[Activity] Start at the line below containing "Answer: migration barrier" and stop at the line containing "A: The segregation". Repeat every line of that stretch exactly, and nothing outside it.

Stored data entries
⟨

Calculated properties

| Crystal | Symmetry | System | Method | Remark | Result |
|---|---|---|---|---|---|
| Li3UF6 | P21/m, #11 | - | harmonic phonons (r2SCAN+U, with PBEsol+U's Born charges) | - | softest zone-centre optic mode frequency (r²SCAN+U, negative when imaginary) 36 1/cm; average phonon frequency (r2SCAN+U) 291 1/cm; E_ZPE (r²SCAN+U) 54.0 meV per atom; upper limit of the r²SCAN+U phonon spectrum 643 1/cm |
| CaYTe2 | P4/mmm, #123 | - | DFT (r2SCAN) | - | lowest plasma energy ħω_p over all polarisations 4.08 eV; plasma frequency anisotropy ω_p,mid/ω_p,max along the principal axes 1; solar absorptivity of a planar surface 62 %; visible light transmission (VLT) at 10 nm film thickness 91 %; quasi-static Q_LSPR (−ε_1/ε_2) at 633 nm 0.00; reflectance R at λ = 633 nm 5 % |
| LaCuO3 | Pnma, #62 | temperature: 300 | Boltzmann equation in the hybrid HSE06 | - | orientationally averaged κ_ph at room temperature from the BTE with HSE06 force constants 8.48 W m⁻¹ K⁻¹; smallest principal value of the lattice thermal conductivity tensor at room temperature (HSE06) 5.21 W m⁻¹ K⁻¹; HSE06 anisotropy ratio (max/min) of the lattice thermal conductivity at room temperature 2.5; mean relative phonon linewidth at room temperature (HSE06) 1.6 %; off-diagonal fraction κ_OD/κ_L at room temperature from phonon Boltzmann transport at the HSE06 level 3.82 % |
| MgPd3B | I4/mcm, #140 | - | DFT (r2SCAN) | - | net spin moment 0.0 μB per atom |
| CoAuO2 | Pna21, #33 | - | r2SCAN+U | - | calculated density 7.73 g/cm3; signed distance to the hull of all other phases (positive above) 297 meV per atom |
| Bi7Pt10O24 | P1, #1 | - | a learned potential, on a structure that the potential relaxed and DFT didn't | - | MLIP-relaxed volume (no DFT relaxation) 12.81 Å³ per atom; energy of formation ΔE_f from a machine-learned interatomic potential at the geometry optimized with that potential rather than DFT -0.794 eV/atom; machine-learned force field energy above the hull of competing phases (MLFF-optimised geometry, not optimised by DFT) 59 meV per atom |
| ZnGe5As2 | P-4m2, #115 | temperature: 300 | Boltzmann equation in PET-MAD, on a structure that the potential relaxed and DFT didn't | without scattering by electrons | MLIP-based phonon thermal conductivity in the b direction at room temperature from Boltzmann transport theory 30.52 W m⁻¹ K⁻¹; κ_L,c(300 K) from MLIP + phonon BTE 22.50 W m⁻¹ K⁻¹ |
| VFeAl4 | P4/mmm, #123 | - | DFT (r2SCAN) | - | maximum local magnetic moment 1.88 μB; magnetisation μ_0M 0.00 T; Fermi-level spin polarization magnitude 0.00 %; energy by which FM order is favored over the best competing order -130 meV per magnetic atom |
| HfTaC2 | R-3m | - | DFT (r2SCAN) | - | rms Fermi velocity 8.30 10⁵ m/s; Drude plasma frequency for E ∥ a 6.30 eV; plasma energy along the b direction 6.30 eV; plasma energy along the c direction 6.67 eV |
| SiP3H | R3 | - | TASK | - | calculated E_g,dir^TASK − E_g,fund^TASK 0.51 eV |
| Zn4GeO6 | P3, #143 | - | hybrid DFT (HSE06) | - | calculated E_g (direct) 3.39 eV; calculated band gap with SOC 3.39 eV; calculated density 4.88 g/cm3; signed distance to the hull of all other phases (positive above) 42 meV per atom |
| W3Mn | Fm-3m | - | Meep, on r2SCAN+rVV10 | - | wire grid polarizer contrast ratio at 365 nm 39.3 dB; wire grid polarizer transmission (365 nm) 64 % |
| Li4RuGa2 | R-3m | - | DFT (r2SCAN) | - | direction-averaged CLTE at room temperature (full QHA with r2SCAN) 42.1 ×10⁻⁶ K⁻¹; absolute ratio of negative- to positive-Grüneisen mode contributions to thermal expansion at room temperature, calculated with r²SCAN 2 %; Young's modulus times the square of the r2SCAN mean linear thermal expansion coefficient at room temperature 64.3 J/(m³ K²) |
| CsPbF3 | P4mm | (210) surface | r2SCAN+rVV10 | - | E_surf 0.3 J m⁻² |
| SiPF7 (301) surface | Pmn21, #31 | - | r2SCAN+rVV10 | - | E_surf 0.1 J m⁻² |
| Ba8Pd3Pt2 | C2/m, #12 | - | the bands' velocities (r2SCAN, with PBEsol's spin-orbit correction) | - | unscreened free-carrier plasma energy (r2SCAN meta-GGA, any SOC correction included) 2.05 eV |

{"formula": "Dy6FeTe2", "sg": "P-62m", "xc": "r²SCAN+rVV10", "average Bader charge of Dy [e]": 0.93, "average Bader charge of Fe [e]": -2.23, "average Bader charge of Te [e]": -1.69}
{"formula": "Sr2CuGe3", "sg": "Fmmm", "xc": "r²SCAN", "average Bader charge of Sr [e]": 1.39, "average Bader charge of Cu [e]": -0.37, "average Bader charge of Ge [e]": -0.80}
{"formula": "Sc2Hf2BiSb", "sg": "I4mm", "xc": "r²SCAN", "average Bader charge of Sc [e]": 1.42, "average Bader charge of Hf [e]": 0.46, "average Bader charge of Bi [e]": -1.81, "average Bader charge of Sb [e]": -1.94}
{"formula": "Rh3Pt", "sg": "Pm-3m", "xc": "r²SCAN", "average Bader charge of Rh [e]": 0.10, "average Bader charge of Pt [e]": -0.30}
{"formula": "RbNbO(AsO4)Cl", "sg": "P4/nmm", "xc": "r²SCAN", "average Bader charge of Rb [e]": 0.90, "average Bader charge of Nb [e]": 2.82, "average Bader charge of As [e]": 2.89, "average Bader charge of O [e]": -1.17, "average Bader charge of Cl [e]": -0.78}
{"formula": "C7H14ClNO6", "sg": "P-1", "xc": "r²SCAN+rVV10", "average Bader charge of C [e]": 0.65, "average Bader charge of H [e]": 0.25, "average Bader charge of O [e]": -1.12, "average Bader charge of N [e]": -0.61, "average Bader charge of Cl [e]": -0.74}
{"formula": "La6Ru2PtCl3", "sg": "C2/m", "xc": "r²SCAN+rVV10", "average Bader charge of La [e]": 1.37, "average Bader charge of Ru [e]": -1.86, "average Bader charge of Pt [e]": -1.85, "average Bader charge of Cl [e]": -0.89}
{"formula": "CaHfSi2O7", "sg": "C2", "xc": "r²SCAN", "average Bader charge of Ca [e]": 1.64, "average Bader charge of Hf [e]": 2.79, "average Bader charge of Si [e]": 3.33, "average Bader charge of O [e]": -1.58}
{"formula": "RbCdIn2Br5", "sg": "I4/mcm", "xc": "r²SCAN+rVV10", "average Bader charge of Rb [e]": 0.85, "average Bader charge of Cd [e]": 0.99, "average Bader charge of In [e]": 0.74, "average Bader charge of Br [e]": -0.66}
{"formula": "Mg2Rh12P7", "sg": "P-6", "xc": "r²SCAN", "average Bader charge of Mg [e]": 1.67, "average Bader charge of Rh [e]": -0.20, "average Bader charge of P [e]": -0.13}
{"formula": "Li3Pa3VSe8", "sg": "R-3m", "xc": "r²SCAN", "average Bader charge of Li [e]": 0.91, "average Bader charge of Pa [e]": 1.99, "average Bader charge of V [e]": 1.26, "average Bader charge of Se [e]": -1.24}
{"formula": "SrSn2", "sg": "P-3m1", "xc": "r²SCAN", "average Bader charge of Sr [e]": 1.38, "average Bader charge of Sn [e]": -0.69}
{"formula": "C9H14N3O10S3Sm", "sg": "P-1", "xc": "r²SCAN+rVV10", "average Bader charge of N [e]": -1.27, "average Bader charge of H [e]": 0.41, "average Bader charge of Sm [e]": 2.33, "average Bader charge of C [e]": 0.87, "average Bader charge of O [e]": -1.27, "average Bader charge of S [e]": 0.21}
{"formula": "C6H12Cl4N2O2Sn", "sg": "P-1", "xc": "r²SCAN+rVV10", "average Bader charge of N [e]": -1.33, "average Bader charge of H [e]": 0.21, "average Bader charge of Sn [e]": 2.10, "average Bader charge of C [e]": 0.46, "average Bader charge of O [e]": -1.27, "average Bader charge of Cl [e]": -0.56}
{"formula": "Sr2Pt4BiAs3", "sg": "P-4m2", "xc": "r²SCAN", "average Bader charge of Sr [e]": 1.45, "average Bader charge of Pt [e]": -0.77, "average Bader charge of Bi [e]": 0.44, "average Bader charge of As [e]": -0.08}
{"formula": "Ti2CrCoIr2Ga2", "sg": "P-4m2", "xc": "r²SCAN", "average Bader charge of Ti [e]": 1.43, "average Bader charge of Cr [e]": 0.51, "average Bader charge of Co [e]": -0.14, "average Bader charge of Ir [e]": -1.86, "average Bader charge of Ga [e]": 0.25}
{"formula": "BaPdGe", "sg": "P213", "xc": "r²SCAN", "average Bader charge of Ba [e]": 1.25, "average Bader charge of Pd [e]": -0.89, "average Bader charge of Ge [e]": -0.36}
{"formula": "Pb3Cr2(PO4)4", "sg": "P21/c", "xc": "r²SCAN+U", "average Bader charge of Pb [e]": 1.52, "average Bader charge of Cr [e]": 2.01, "average Bader charge of P [e]": 3.87, "average Bader charge of O [e]": -1.50}
{"formula": "C6H4LiNO3", "sg": "C2/c", "xc": "r²SCAN+rVV10", "average Bader charge of Li [e]": 0.90, "average Bader charge of C [e]": 0.44, "average Bader charge of O [e]": -1.11, "average Bader charge of N [e]": -0.70, "average Bader charge of H [e]": 0.13}
{"formula": "Cu2Fe3Nb(PO4)6", "sg": "P1", "xc": "r²SCAN+U", "average Bader charge of Cu [e]": 1.38, "average Bader charge of Fe [e]": 2.07, "average Bader charge of Nb [e]": 2.98, "average Bader charge of P [e]": 3.90, "average Bader charge of O [e]": -1.47}
{"formula": "La2YAlO", "sg": "P4/mmm", "xc": "r²SCAN", "average Bader charge of La [e]": 1.04, "average Bader charge of Y [e]": 1.27, "average Bader charge of Al [e]": -1.82, "average Bader charge of O [e]": -1.52}
{"formula": "Y8Si3AsTe3", "sg": "R-3m", "xc": "r²SCAN+rVV10", "average Bader charge of Y [e]": 1.61, "average Bader charge of Si [e]": -2.21, "average Bader charge of As [e]": -1.87, "average Bader charge of Te [e]": -1.46}
{"formula": "Ag4Mo5O17", "sg": "P-1", "xc": "r²SCAN", "average Bader charge of Ag [e]": 0.81, "average Bader charge of Mo [e]": 2.76, "average Bader charge of O [e]": -1.00}
{"formula": "K2TlSbI6", "sg": "R3", "xc": "r²SCAN+rVV10", "average Bader charge of K [e]": 0.84, "average Bader charge of Tl [e]": 0.59, "average Bader charge of Sb [e]": 1.07, "average Bader charge of I [e]": -0.56}
{"formula": "CsGaAl2Cl8", "sg": "R-3", "xc": "r²SCAN+rVV10", "average Bader charge of Cs [e]": 0.89, "average Bader charge of Ga [e]": 0.80, "average Bader charge of Al [e]": 2.46, "average Bader charge of Cl [e]": -0.82}
{"formula": "YMgPd4Al2", "sg": "R-3m", "xc": "r²SCAN", "average Bader charge of Y [e]": 1.79, "average Bader charge of Mg [e]": 1.61, "average Bader charge of Pd [e]": -1.60, "average Bader charge of Al [e]": 1.50}
{"formula": "rock-salt NpTe", "xc": "r²SCAN+rVV10", "average Bader charge of Np [e]": 1.40, "average Bader charge of Te [e]": -1.40}
{"formula": "Ba8As5Te", "sg": "I-4", "xc": "r²SCAN+rVV10", "average Bader charge of Ba [e]": 1.28, "average Bader charge of As [e]": -1.77, "average Bader charge of Te [e]": -1.40}
{"formula": "RbKAgAs", "sg": "Ama2", "xc": "r²SCAN+rVV10", "average Bader charge of Rb [e]": 0.71, "average Bader charge of K [e]": 0.75, "average Bader charge of Ag [e]": -0.25, "average Bader charge of As [e]": -1.21}
{"formula": "LaMg11Pd", "sg": "C2/m", "xc": "r²SCAN", "average Bader charge of La [e]": 1.10, "average Bader charge of Pd [e]": -5.89}
{"formula": "Ta2Mo13", "sg": "P-1", "xc": "r²SCAN", "average Bader charge of Ta [e]": 0.61, "average Bader charge of Mo [e]": -0.09}
{"formula": "NaGeNbO5", "sg": "P21/c", "xc": "r²SCAN", "average Bader charge of Na [e]": 0.90, "average Bader charge of Ge [e]": 2.50, "average Bader charge of Nb [e]": 2.92, "average Bader charge of O [e]": -1.26}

Calculations on Zr3Sc2Ge3B (P6_3/mcm) with DFT (r2SCAN) (remark: the magnetic order is undecided) yield a total magnetic moment per atom of 0.0 μB/atom.
Calculations on TlCdF3 (Pm-3m) with hybrid DFT (HSE06) yield a total magnetic moment per atom of 0.0 μB/atom.
With r2SCANh, we obtain for KLa2NbO6 (P21/c) a formation energy of -3.2 eV atom⁻¹.
Calculations on GaTlCs2F6 (Fm-3m) with hybrid DFT (HSE06) yield a calculated smallest direct gap of 6.61 eV.
Calculations on VH2 (I4/mmm) with DFT (r2SCAN) yield a maximum on-site magnetic moment of 1.31 μ_B, a magnetic polarization J of 0.00 T, an abs((N_↑ − N_↓)/(N_↑ + N_↓)) at E_F of 0.0 % and an energy of the lowest non-ferromagnetic order relative to the ferromagnetic state of -139 meV per magnetic atom.
Calculations on Sr4SiI3Br (C2/m) with r2SCAN+rVV10 yield a total magnetic moment per atom of 0.0 μB/atom.
Calculations on HfHgLi2F8 (I-4) with hybrid DFT (HSE06) yield a calculated smallest direct gap of 6.30 eV.
Calculations on MoNiF6 (R-3) with r2SCAN+U yield a total magnetic moment per atom of 0.0 μB/atom.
DFT results

With HSE06+D3, we obtain for GeAsTe (space group Pnna, #52) a volume of 26.9 Å³/atom.

Calculations on Mg2AlB4O (space group R-3m) with DFT-r2SCAN yield a formation energy of -0.85 eV/atom.

Calculations on TlCuHfS3 (space group Cmcm) (temperature: 900, bands: hse06, carriers: holes, doping: 19) with AMSET without the carriers' screening of phonons (r²SCAN's bands fitted to HSE06's, with spin-orbit coupling) yield a Seebeck coefficient with 10¹⁹ holes per cm³ at 900 K by AMSET of 476 μV/K, a peak power factor with holes at 900 K by AMSET of 7.0 μW/(cm K²), a peak power factor with holes at 900 K by AMSET along the best axis of 9.8 μW/(cm K²), a ratio of the best axis's peak power factor with holes at 900 K by AMSET to the worst axis's at that doping of 3.5 and a peak figure of merit with holes at 900 K for an assumed lattice of 0.42.

Calculations on CrV(BO₃)₂ (space group R3̄, #148) with r²SCAN+U yield a theoretical least direct gap of 1.71 eV.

{"compound": "Ta5VSe4", "space_group": "Cmmm", "method": "r2SCAN+rVV10", "mean distance from V to its 10 nearest neighbours [Å]": 2.792}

## β-Ni<sub>3</sub>Sb [Fm-3m, #225]
PBE results
mass density: 9.460 g/cm³
average nearest-neighbor distance ⟨d<sub>NN</sub>⟩: 2.570 Å
a-axis length: 5.936 Å
mean distance d<sub>avg</sub> of the 8 nearest atoms from the Sb site: 2.570 Å
experimental value: a = 6.05 Å (cubic)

Computed values

crystal & space group & case & theory & remark & result \\
\hline
3C-SiC & F-43m & Ni$_{\mathrm{i}}$ & HSE & further charges may be stable & zero phonon line (electron capture at charge +1) 1.57 eV; relaxation energy (electron capture at charge +1) 0.32 eV; mean phonon energy (electron capture at charge +1) 94 meV; lower bound on the Huang Rhys factor (electron capture at charge +1) 3.4; classical barrier to nonradiative capture (electron capture at charge +1) 1.22 eV; emission peak if radiative (electron capture at charge +1) 1.25 eV \\
KOH & P2$_1$/c & (100) surface, top layer H, then O, from the bulk band edges & r²SCAN & - & ionization potential 3.92 eV \\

DFT results

Task: estimate the GGA-PBEsol result for lattice diffusion of Ni in fcc Ag (remark: the same calculation in r2SCAN missed its lab check).
Answer: migration barrier of the pair of substitutional Ni and a vacancy on Ag sites 1.02 eV and migration barrier of the Ni interstitial or interstitialcy 0.54 eV

Q: What does rev-vdW-DF2 give for SiH4 adsorbed on the Ir(111) surface with 1.9 preadsorbed acetylacetonate ligands per nm² (1.61 nm² cell, acac: acetylacetonate) (remark: this method missed its lab check on clean surfaces; an adsorbed state may be short-lived; it may split as it lands)?
A: The adsorption energy (negative if bound) is -0.20 eV.

Q: What does r²SCAN give for Ir solute atom at an Ru lattice site, coherent TB on (10-11), in ruthenium metal (space group P6_3/mmc) (remark: not checked against measurements)?
A: The segregation energy (on the tighter site in the fault plane, negative if bound) is 0.004 eV and the segregation energy (on the lowest site near the fault, negative if bound) is -0.005 eV.

Task: estimate the ωB97X-D3(BJ) result for gaseous SnCl2⁻ (doublet, anion of: tin dichloride).
Answer: Sn-Cl distance (center to ligand) 2.481 Å and Cl-Sn-Cl angle 97 degrees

Task: estimate the r2SCAN+D3(BJ) result for Sc2S3 [Fddd] (+2.4% biaxial strain in the (001) plane).
Answer: volume 21.7 Å³ per atom

Task: estimate the HSE06 result for In6WO12 [R-3] (+2.4% biaxial strain in the (10-10) plane).
Answer: volume 12.6 Å³ per atom
As measured, unstrained In6WO12 (R-3) has a volume of 12.19 Å³/atom (diffraction).

Q: What does MACE-MPA-0 (machine-learned potential) give for VTiS2 [P312, #149]?
A: The bulk modulus is 154 GPa.

Task: estimate the r2SCAN result for InSr [Pm-3m, #221].
Answer: density of states within about 0.2 eV of the Fermi level 0.537 states/eV per atom, mean Fermi velocity 8.238 10⁵ m/s, shear modulus (Hill average) 19.50 GPa, Young's modulus (Hill average) 48.21 GPa, energy relative to the R-3m structure -90.71 meV/atom and Poisson's ratio (Hill average) 0.236

Q: What does PET-MAD-S 1.6 (machine-learned potential) give for Al5LiIr6 [Cmmm, #65]?
A: The lowest optical phonon at the zone centre (negative if imaginary) is 103.4 cm⁻¹.

Q: What does Stillinger-Weber (force field) give for Hg6S3Se2Te [R3m, #160]?
A: The shear modulus (Hill average) is 19.00 GPa, the Young's modulus (Hill average) is 51.24 GPa, the elastic constant C11 is 81.00 GPa, the elastic constant C12 is 44.42 GPa, the elastic constant C13 is 41.62 GPa and the elastic constant C33 is 89.89 GPa.

Q: What does PET-MAD-S 1.6 (machine-learned potential) give for In4TeS3 [P2_1, #4]?
A: The shear modulus (Hill average) is 17.27 GPa, the Young's modulus (Hill average) is 42.51 GPa, the highest zone-centre vibration of the computed cell is 318.9 cm⁻¹, the energy relative to the Pm order is 0.332 meV/atom, the Poisson's ratio (Hill average) is 0.231 and the longitudinal speed of sound in a polycrystal is 3.072 km/s.

Task: estimate the LDA result for CaZrSe3 (calcium zirconium selenide) [Pnma, #62] (remark: doubtful: the gap is so narrow that the bands may be inverted).
Answer: electron effective mass 0.56 electron masses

{"formula": "BaSrMoO4", "sg": "I4mm", "xc": "DFT (r2SCAN)", "density of states within about 0.4 eV of the Fermi level [states/eV per atom]": 0.348}
{"formula": "orthorhombic NbTiSi4", "sg": "Amm2, #38", "xc": "DFT (r2SCAN)", "density of states within about 0.2 eV of the Fermi level [states/eV per atom]": 0.387}
{"formula": "triclinic WHfO4(100) slab", "sg": "P-1, #2", "case": "10.0 Å film", "xc": "DFT (LDA)", "ionization energy [eV]": 3.65}
{"formula": "orthorhombic MoWSi4", "sg": "Pmmn, #59", "xc": "PET-OMat-S (machine-learned potential)", "shear modulus (Hill average) [GPa]": 159.8, "Young's modulus (Hill average) [GPa]": 382.1}
{"formula": "Ga2SeS", "sg": "P-3m1", "case": "sheet, 4 layers", "xc": "MACE-MPA-0+D3(BJ) (machine-learned potential)", "cleavage energy [J/m²]": 0.37}
{"formula": "tetragonal Zn2GeO4 (zinc germanate)", "sg": "I-42d, #122", "case": "(110) facet, 7.6 Å film", "xc": "DFT (PBEsol)", "electron affinity [eV]": 5.25}
{"formula": "rhombohedral Bi3SbI12", "sg": "R3, #146", "xc": "PBE+D3(BJ)", "computed band gap [eV]": 2.15}
{"formula": "triclinic InAlGa2Y2N6", "sg": "P1, #1", "case": "neutral nitrogen vacancy (V_N) (site 6 of 6), 36-atom cell, from the pure elements", "xc": "PET-OMat-S (machine-learned potential)", "formation energy [eV]": 2.15}
{"formula": "HfTi2N3", "sg": "P2/m", "case": "neutral N vacancy (site 3 of 4), 24-atom cell", "xc": "DFT (PBE)", "mean outward shift of the defect site's first shell of neighbours [Å]": 0.077, "largest shift of a host atom [Å]": 0.097}
{"formula": "orthorhombic Hg3Cd2SeTe4", "sg": "Imm2, #44", "xc": "MACE-MPA-0 (machine-learned potential)", "shear modulus (Hill average) [GPa]": 13.18, "Young's modulus (Hill average) [GPa]": 35.18, "Poisson's ratio (Hill average)": 0.335, "longitudinal speed of sound in a polycrystal [km/s]": 2.840, "transverse speed of sound in a polycrystal [km/s]": 1.416, "elastic Debye temperature [K]": 143.5}
{"formula": "L11 CoPt", "sg": "R-3m, #166", "xc": "DFT (PBEsol)", "magnetic moment [μB per atom]": 1.09, "experimental value": "CoPt (P4/mmm): net moment 1.2 μB/atom"}
{"formula": "trigonal Se (selenium)", "sg": "P3121, #152", "case": "neutral vacancy (V_Se), 27-atom cell, from the pure elements", "xc": "PBE+U", "remark": "doubtful: it includes the strain energy of another functional's geometry", "formation energy [eV]": 0.94}
{"formula": "hexagonal Ge3Si3N8", "sg": "P-6, #174", "case": "neutral interstitial nitrogen (N_i), 28-atom cell", "xc": "DFT (LDA)", "largest shift of a host atom [Å]": 0.458}
{"formula": "trigonal MoW2", "sg": "P-3m1, #164", "xc": "PET-OMAD-S (machine-learned potential)", "volume [Å³ per atom]": 15.6}
{"formula": "monoclinic MoW2S5Se", "sg": "Cm, #8", "case": "sheet, 2 layers", "xc": "HSEsol", "remark": "doubtful", "ionization energy [eV]": 5.97}
{"formula": "monoclinic NaSbO2 (sodium antimonite)", "sg": "C2/c, #15", "xc": "DFT (PBEsol)", "transverse speed of sound in a polycrystal [km/s]": 2.193, "elastic Debye temperature [K]": 293.5}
Calculated properties

Formula  Symmetry  Method  Result
In3Au6Bi2Sb  Cm  SevenNet-l3i5 (machine-learned potential)  arithmetic mean of the Voigt and Reuss shear moduli 8.94 GPa; aggregate Young's modulus Y (VRH) 25.67 GPa; maximum phonon frequency at Γ (simulation cell) 132.4 cm^-1; excess enthalpy over a mechanical mixture of R3m InAu2Sb and R3m InAu2Bi -0.494 meV/atom; Poisson's ratio (Voigt–Reuss–Hill average) 0.436; longitudinal wave velocity of the polycrystalline aggregate 2.607 km/s
CuAsO2  C2  DFT-PBEsol  arithmetic mean of the Voigt and Reuss shear moduli 27.11 GPa; aggregate Young's modulus Y (VRH) 66.87 GPa; Poisson's ratio (Voigt–Reuss–Hill average) 0.233; longitudinal wave velocity of the polycrystalline aggregate 4.028 km/s; transverse acoustic velocity v_T in polycrystalline form 2.375 km/s; θ_D^el 319.7 K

DFT results

- electron-impact fragmentation of InCl₃(OH₂) gas into the cation InCl₂(OH₂)⁺ and the atomic anion Cl⁻: PBE0-D3(BJ)//ωB97X-D3(BJ) (remark: not checked against measurements) 0 K thermochemical limit for the reaction 7.53 eV
- gas-phase dissociative ionization e⁻ + InH(OMe)2 → InH(OMe) + OCH3⁺ (rearranged) + 2 e⁻: B2GP-PLYP-D3(BJ)//ωB97X-D3(BJ) (remark: not checked against measurements) 0 K thermochemical limit for the reaction 10.31 eV
- F⁻ production by DEA to gas-phase SiF₄ with SiF₃ as the neutral fragment: ωB97M-V//ωB97X-D3(BJ) (remark: not checked against measurements) 0 K thermochemical limit for the reaction 3.68 eV
- gas-phase electron-impact dissociative ionization e + ZrF(OH)₃ → ZrF(OH)₂⁺ + OH + 2e: CCSD(T)//ωB97X-D3(BJ) (remark: not checked against measurements) 0 K thermochemical limit for the reaction 12.34 eV
- gas-phase dissociative electron attachment e⁻ + SiMe3(NC4H8) → SiMe2(NC4H8)⁻ + CH3, ligand: pyrrolidino: PBE0-D3(BJ)//ωB97X-D3(BJ) (remark: not checked against measurements) 0 K thermochemical limit for the reaction 3.00 eV
- gas-phase dissociative ionization e⁻ + ZnEt2(thf) → ZnEt2⁺ + THF + 2 e⁻, thf: tetrahydrofuran: r2SCAN-D4//ωB97X-D3(BJ) (remark: not checked against measurements) 0 K thermochemical limit for the reaction 8.14 eV
- gas-phase dissociative electron attachment e⁻ + C4F10 → n-C3F7 + CF3⁻, parent molecule: decafluorobutane: ωB97M-V//ωB97X-D3(BJ) (remark: not checked against measurements) 0 K thermochemical limit for the reaction 2.10 eV
- gas-phase dissociative ionization e⁻ + BCl2(NMe2) → BCl(NMe2)⁺ + Cl + 2 e⁻: PBE0-D3(BJ)//ωB97X-D3(BJ) (remark: not checked against measurements) 0 K thermochemical limit for the reaction 11.57 eV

Computed values

* ScSn2NbO6 [Imm2, no. 44]: PBEsol net moment 0.00 μB/atom
* MnCo3 [Pm-3m, no. 221]: r2SCAN largest atomic moment 3.49 μB, magnetisation 2.24 T, size of the spin polarisation at Fermi level 61 %, lead of parallel spins over the best other order 95 meV per magnetic atom; vs measured: Co0.75Mn0.25 (alloy, Fm-3m): ordered moment 0.6 μB (for Co, average moment), saturation moment per atom 0.5 μB (magnetisation)
* LiMgFeH7 [Pmn21], compare: mixture: PBEsol against the same mixture energy in PBEsol above the mixture of its competing phases -4 meV per atom
* TlHgF2 [I4/mmm, no. 139]: r2SCAN+rVV10 net moment 0.00 μB/atom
- Ruddlesden-Popper dibarium stannate in I4/mmm, rubidium replacing barium (RbBa), 1 out of 10: r2SCAN+D3(BJ)-ATM net spin moment of the cell 1 μB, largest spin moment on one atom 0.118 μB
- VBr₂I in Cmcm, sulfur replacing bromine (S_Br), 1 out of 16: r2SCAN+D3(BJ) net spin moment of the cell 15 μB, largest spin moment on one atom 1.942 μB
- kesterite copper zinc tin selenide in I4̄, tungsten replacing copper (WCu) (site 1 of 2), 1 out of 8: r2SCAN meta-GGA (remark: doubtful) net spin moment of the cell 0.004 μB, largest spin moment on one atom 0.000 μB
- Mg₂HgZnTe₄ in P4̄m2, gallium replacing zinc (GaZn), 1 out of 4: MS-PBEl (remark: doubtful: the moment doesn't fit the electron count, so bands are partly filled on this k-mesh) net spin moment of the cell 0.500 μB, largest spin moment on one atom 0.124 μB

⟩

[Solution to the problem]
Answer: migration barrier of the pair of substitutional Ni and a vacancy on Ag sites 1.02 eV and migration barrier of the Ni interstitial or interstitialcy 0.54 eV

Q: What does rev-vdW-DF2 give for SiH4 adsorbed on the Ir(111) surface with 1.9 preadsorbed acetylacetonate ligands per nm² (1.61 nm² cell, acac: acetylacetonate) (remark: this method missed its lab check on clean surfaces; an adsorbed state may be short-lived; it may split as it lands)?
A: The adsorption energy (negative if bound) is -0.20 eV.

Q: What does r²SCAN give for Ir solute atom at an Ru lattice site, coherent TB on (10-11), in ruthenium metal (space group P6_3/mmc) (remark: not checked against measurements)?
A: The segregation energy (on the tighter site in the fault plane, negative if bound) is 0.004 eV and the segregation energy (on the lowest site near the fault, negative if bound) is -0.005 eV.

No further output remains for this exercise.